Linkerd Is Apester’s ‘Safety Net’ Against Cascading Failure from Forgotten Timeouts
An interactive content platform with microservice architecture, Apester experienced a few outages when developers forgot to put timeouts on service-to-service requests, causing cascading failures for the entire platform. “It’s critical for us to enable timeouts at the service level as config instead of code,” says Apester SRE Or Elimelech.
Elimelech implemented Linkerd service profiles for setting low timeouts. “We’re able to enforce timeouts via Linkerd, even if you forgot about it,” says Elimelech.
Elimelech reports that MTTR has been shortened by factor of 2: “Developers are able to detect the bad service in the mesh themselves,” says Elimelech. “It’s easier to spot bad deployments that have a spike in latency, something like memory leaks that are small enough that we wouldn’t see without Linkerd.”
When Site Reliability Engineer Or Elimelech arrived at Apester two and a half years ago, he rebuilt the infrastructure to enable DevOps. The company moved to GKE and adopted cloud native technologies including Kubernetes and Prometheus. “I think most organizations that adopt Prometheus and whitebox monitoring need to actively push developers to understand Prometheus and learn the Prometheus client,” he says. “We use a few programming languages, so I needed the visibility and common metric system that I can rely on for my production use.”
In search of a service mesh, Elimelech first experimented with Conduit while it was in alpha (“I tried the new edge software weekly instead of the stable one in my production environment!”), and when it was merged into Linkerd under the CNCF umbrella, he adopted it for Apester. “I just needed metrics at first, and now I’m enjoying all of the other parts,” he says.

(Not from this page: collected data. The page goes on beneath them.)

LDA gives the TaSiC$_2$ (11-20) surface (P3m1) (9.7 Å film) (remark: doubtful: it includes the strain energy of another functional's geometry) a surface formation energy of 2.31 J m⁻².
PBEsol predicts that the FeBiI (100) surface (Pmn2$_1$) (3.7 Å film) has an average nearest-neighbor distance ⟨d$_{NN}$⟩ of 2.500 Å, a slab thickness d between the centres of the outermost atoms of 2.657 Å and a closest atom–atom distance of 2.488 Å.
SevenNet-0 (machine-learned potential) gives the (11-20) surface of Ta2CS (R-3m) (8.1 Å film) a surface formation energy of 1.53 J m⁻².
PBE+D3 predicts that the HInO$_2$ (100) surface (Pmn2$_1$) (13.3 Å film) has an electron affinity χ of 4.92 eV.
revPBE gives a 2D form of Al$_3$In$_2$GaTe$_3$Se$_3$ (remark: doubtful: it includes the strain energy of another functional's geometry) a mixing enthalpy ΔH$_{mix}$ with respect to In$_5$GaTe$_3$Se$_3$ and Al$_5$GaTe$_3$Se$_3$ in the same 2D structure of -11.90 meV/atom.
LDA predicts that the neutral P vacancy (VP) in Al$_2$PAs (R3m) (52-atom cell, from the pure elements) has a defect formation enthalpy ΔH$_f$ of 4.21 eV.
PBE predicts that Nb on the Ta site (NbTa) (site 2 of 2) in HfZrTa$_2$Te$_8$ (P2/m) (1 in 4) has an electronic DOS in a window of about ±0.4 eV centered on the Fermi energy of 0.456 states/eV per atom.
r2SCAN+D3(BJ) predicts that a neutral Cu interstitial defect (Cu$_{\mathrm{i}}$) in Ga$_8$Se$_5$S$_3$ (P3m1) (48-atom cell, from the pure elements) has a defect formation enthalpy ΔH$_f$ of 2.24 eV.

Those other parts include the solution for a major pain point the company had been experiencing. With its microservice architecture, Apester experienced a few outages when developers forgot to set timeouts on service-to-service requests. “The timeout defaults to 60 seconds, and if one service goes down, it causes cascading failure for the entire infrastructure when all the services that depend on this service get stuck because of the timeouts,” says Elimelech.
And for Apester and its customers—not to mention everyone unable to find out their score on a quiz—that’s a disaster. “We get all the traffic that the publisher gets because we are embedded on their site,” he says, and the numbers are enormous: more than 20 billion requests per month. “It’s critical for us to enable timeouts at the service level as config instead of code.”
At his previous company, Elimelech had written a library similar to those used by the Finagle RPC framework, on which Linkerd 1.x is built. “It was for all developers to just import and use, so it’s transparent,” he says. “It gives you service discovery, timeouts, and retries instead of breaking all the things. When you get to a certain scale, you have to adopt something like this, because people forget to add this stuff over and over again. It’s tedious. We believe in automation.”
“Linkerd is shifting the developer mind to focus on the business logic and not on some technicality. It just makes it easier and faster to deploy and develop,
and you have a safety net.”
— Or Elimelech, Site Reliability Engineer at Apester
So to solve Apester’s problem, Elimelech implemented Linkerd service profiles for setting low timeouts. “Now a new developer just adds the API call and doesn’t need to add logic for retries and timeouts,” he says. “We’re able to enforce timeouts via Linkerd, even if you forgot about it. Instead of deploying a new version, you just change the profile and apply it, and you get it immediately without deployment, without code change.”
Linkerd has led to time savings on multiple fronts.
The service mesh “helps you separate the networking logic, so there are shorter iterations and developers can focus on the feature itself,” Elimelech says. “It’s shifting the developer mind to focus on the business logic and not on some technicality. It just makes it easier and faster to deploy and develop, and you have a safety net.”
Because Linkerd is language agnostic, “you don’t need to provide the same library for the Java stack and Node and Go and Python,” he adds. “You just have one sidecar container that takes over all the networking and does it in a transparent way without writing over and over again the same libraries in many languages.”
Plus, MTTR is shorter by a factor of 2. “Developers are able to detect a bad service in the mesh themselves,” Elimelech says. “It’s easier to spot bad deployments that have a spike in latency, something like memory leaks that are small enough that we wouldn’t see without Linkerd.”
“We’re able to enforce timeouts via Linkerd. Even if you forgot about it, you get it immediately without deployment, without code change.”
— Or Elimelech, Site Reliability Engineer at Apester
Next up, Elimelech is starting to implement canary deployments using Linkerd and the Kubernetes operator Flagger. “They will be very helpful in deploying new software and testing it with production traffic without actually switching the new deployment on for everyone,” he says.
Asked if he had any best practices to share, Elimelech said simply, “It’s such an easy-to-use product. Move to Linkerd and you’ll be very happy.”
Indeed, Apester has been. With all those billions of requests per month going through Linkerd, he says, “we’ve gone six months without a timeout—and counting.”